Vimpelcom, Russia’s second largest mobile phone company, has made a $5bn (€4.2bn) bid to buy Kyivstar, the leading mobile company in Ukraine. The merger would create the biggest telecoms player in the former Soviet Union.

Kyivstar is owned by Telenor, a Norwegian operator, and Alfa Group, one of Russia’s largest industrial holding companies. They are also the main shareholders in Vimpelcom.

The two groups are locked in a bitter dispute over Vimpelcom’s strategy in Ukraine. But analysts in Moscow said the Russian group’s proposals could end the long-running dispute between the shareholders.

Telenor did not rule out a merger between Vimpelcom and Kyivstar in principle but said its conflict over corporate governance with Altimo, the telecoms arm of Alfa Group, prevented it from commenting on the proposed tie-up.

“Alfa will need to prove to us it is willing to resolve all the disputes over corporate governance before we can consider discussing an offer,” a spokesman said.

Altimo, Alfa’s telecoms arm, said: “If Telenor takes a positive decision . . . Altimo is ready to back the deal on acquiring Kyivstar.” Altimo owns 32.9 per cent of Vimpelcom and 43.5 per cent of Kyivstar.

The merger between Vimpelcom and Kyivstar would be a significant concession by Telenor, which had previously ruled such a move out.
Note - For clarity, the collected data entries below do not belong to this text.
Relaxed structures: LaPtSi2

One point defect at a time was put into LaPtSi2: Si vacancy (3-fold site); La vacancy. The perfect cell has 32 atoms. Its lattice was held, and the atoms relaxed.

A neutral Si vacancy (3-fold site) in LaPtSi2 (Cmcm), 32-atom cell, relaxed in r2SCAN:
31
Lattice="-8.7226 0 0 4.3613 0 -8.5368 2.1807 -8.4578 4.2684" pbc="T T T"
Si -2.181 -0.603 -7.47
Pt 4.359 -5.379 -5.351
Si -2.18 -4.235 -5.36
Pt -0.004 -5.401 -5.334
Si 2.173 -4.241 -5.277
La -4.413 -1.806 -5.332
La 0.048 -1.793 -5.326
Si -2.184 -0.614 -3.284
La -2.222 -6.666 -3.215
La 2.222 -6.666 -3.187
Si -4.361 -4.205 -3.201
Si 0 -4.215 -3.201
Pt -2.177 -3.056 -3.24
Pt 2.177 -3.056 -3.162
Si -6.539 -0.614 -3.119
Si -0.014 -7.816 -1.104
Pt -4.359 -5.379 -1.052
Pt 0.004 -5.401 -1.069
Si -2.173 -4.241 -1.126
La -4.31 -1.806 -1.071
La -0.048 -1.793 -1.077
Si 2.18 -4.235 -1.043
Si 4.361 -7.839 -0.934
La -2.181 -6.693 1.067
La 2.181 -6.684 1.067
Si -4.414 -4.199 1.082
Si 0.052 -4.199 1.052
Pt -2.181 -3.216 1.067
Pt -6.542 -3.014 1.067
Si 0.001 -7.839 3.068
Si -4.347 -7.816 3.238

A neutral Si vacancy (3-fold site) in LaPtSi2 (Cmcm), 32-atom cell, relaxed in PBEsol:
31
Lattice="-8.6283 0 0 4.3142 0 -8.4935 2.1571 -8.3826 4.2467" pbc="T T T"
Si -2.157 -0.591 -7.432
Pt 0.002 -5.36 -5.313
Pt 4.307 -5.348 -5.324
Si -2.158 -4.201 -5.33
Si 2.152 -4.195 -5.268
La -4.354 -1.783 -5.303
La 0.037 -1.773 -5.297
La -2.188 -6.606 -3.198
La 2.188 -6.606 -3.172
Si -4.314 -4.173 -3.185
Si 0 -4.182 -3.185
Pt -2.154 -3.025 -3.218
Pt 2.154 -3.025 -3.152
Si -2.163 -0.606 -3.248
Si -6.465 -0.606 -3.122
Si -0.014 -7.758 -1.088
Pt -0.002 -5.36 -1.057
Si -2.152 -4.195 -1.102
La -4.275 -1.783 -1.067
La -0.037 -1.773 -1.073
Si 4.311 -7.783 -0.963
Pt -4.307 -5.348 -1.047
Si 2.158 -4.201 -1.04
La -2.157 -6.637 1.062
La 2.157 -6.624 1.062
Si -4.352 -4.159 1.07
Si 0.038 -4.159 1.053
Pt -2.157 -3.128 1.062
Pt -6.471 -2.986 1.062
Si 0.003 -7.783 3.087
Si -4.3 -7.758 3.211

A neutral La vacancy in LaPtSi2 (Cmcm), 32-atom cell, relaxed in r2SCAN:
31
Lattice="-8.7226 0 0 4.3613 0 -8.5368 2.1807 -8.4578 4.2684" pbc="T T T"
Si -2.181 -0.619 -7.47
Si 2.181 -0.578 -7.47
Si 2.18 -4.289 -5.413
Pt 0 -5.406 -5.334
Pt 4.361 -5.397 -5.343
Si -2.181 -4.233 -5.335
La -4.366 -1.787 -5.313
La 0.005 -1.796 -5.349
La -2.18 -6.651 -3.179
La 2.18 -6.651 -3.223
Si -4.361 -4.22 -3.201
Si 0 -4.216 -3.201
Pt -2.176 -3.072 -3.184
Pt 2.176 -3.072 -3.219
Si -6.564 -0.636 -3.209
Si -2.159 -0.636 -3.193
Si 0.018 -7.829 -1.059
Si 4.35 -7.812 -1.061
Pt -4.361 -5.397 -1.06
Pt 0 -5.406 -1.069
Si 2.181 -4.233 -1.068
La -4.357 -1.787 -1.09
La -0.005 -1.796 -1.054
Si -2.18 -4.289 -0.99
La 2.181 -6.648 1.067
Si -4.301 -4.254 1.069
Si -0.061 -4.254 1.065
Pt -6.542 -3.058 1.067
Pt -2.181 -2.989 1.067
Si -4.379 -7.829 3.193
Si 0.012 -7.812 3.195

A neutral La vacancy in LaPtSi2 (Cmcm), 32-atom cell, relaxed in PBEsol:
31
Lattice="-8.6283 0 0 4.3142 0 -8.4935 2.1571 -8.3826 4.2467" pbc="T T T"
Si -2.157 -0.606 -7.432
Si 2.157 -0.567 -7.432
Si 2.156 -4.245 -5.375
Pt -0.001 -5.368 -5.307
Pt 4.315 -5.358 -5.316
Si -2.157 -4.195 -5.309
La -4.319 -1.772 -5.289
La 0.006 -1.777 -5.322
La -2.157 -6.593 -3.168
La 2.157 -6.593 -3.202
Si -4.314 -4.184 -3.185
Si 0 -4.18 -3.185
Pt -2.152 -3.036 -3.17
Pt 2.152 -3.036 -3.2
Si -6.49 -0.625 -3.191
Si -2.139 -0.625 -3.179
Si 0.021 -7.769 -1.056
Si 4.3 -7.753 -1.055
Pt -4.315 -5.358 -1.054
Pt 0.001 -5.368 -1.063
Si 2.157 -4.195 -1.061
La -4.309 -1.772 -1.081
Si -2.156 -4.245 -0.995
La -0.006 -1.777 -1.048
La 2.157 -6.589 1.062
Si -4.267 -4.21 1.065
Si -0.048 -4.21 1.059
Pt -6.471 -3.019 1.062
Pt -2.157 -2.957 1.062
Si -4.335 -7.769 3.179
Si 0.014 -7.753 3.179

Telenor owns 56.5 per cent of Kyivstar, allowing it to consolidate its results. The merger would reduce Telenor’s stake in a combined company to below a majority.

Telenor last month stepped up its fight with Altimo by filing several lawsuits against Vimpelcom over its disputed $231m acquisition of Ukrainian Radio Systems, the small Ukrainian mobile phone operator.

Analysts said the $5bn bid was a premium of 20-30 per cent on the estimated market value of Kyivstar based on the number of its subscribers. But they said a merger would be received positively by the market, boosting the value of Vimpelcom and ending the stand-off between the two shareholders.

The Vimpelcom offer consists of $5bn in stock and would assume debts that stood at $456m at the end of 2005.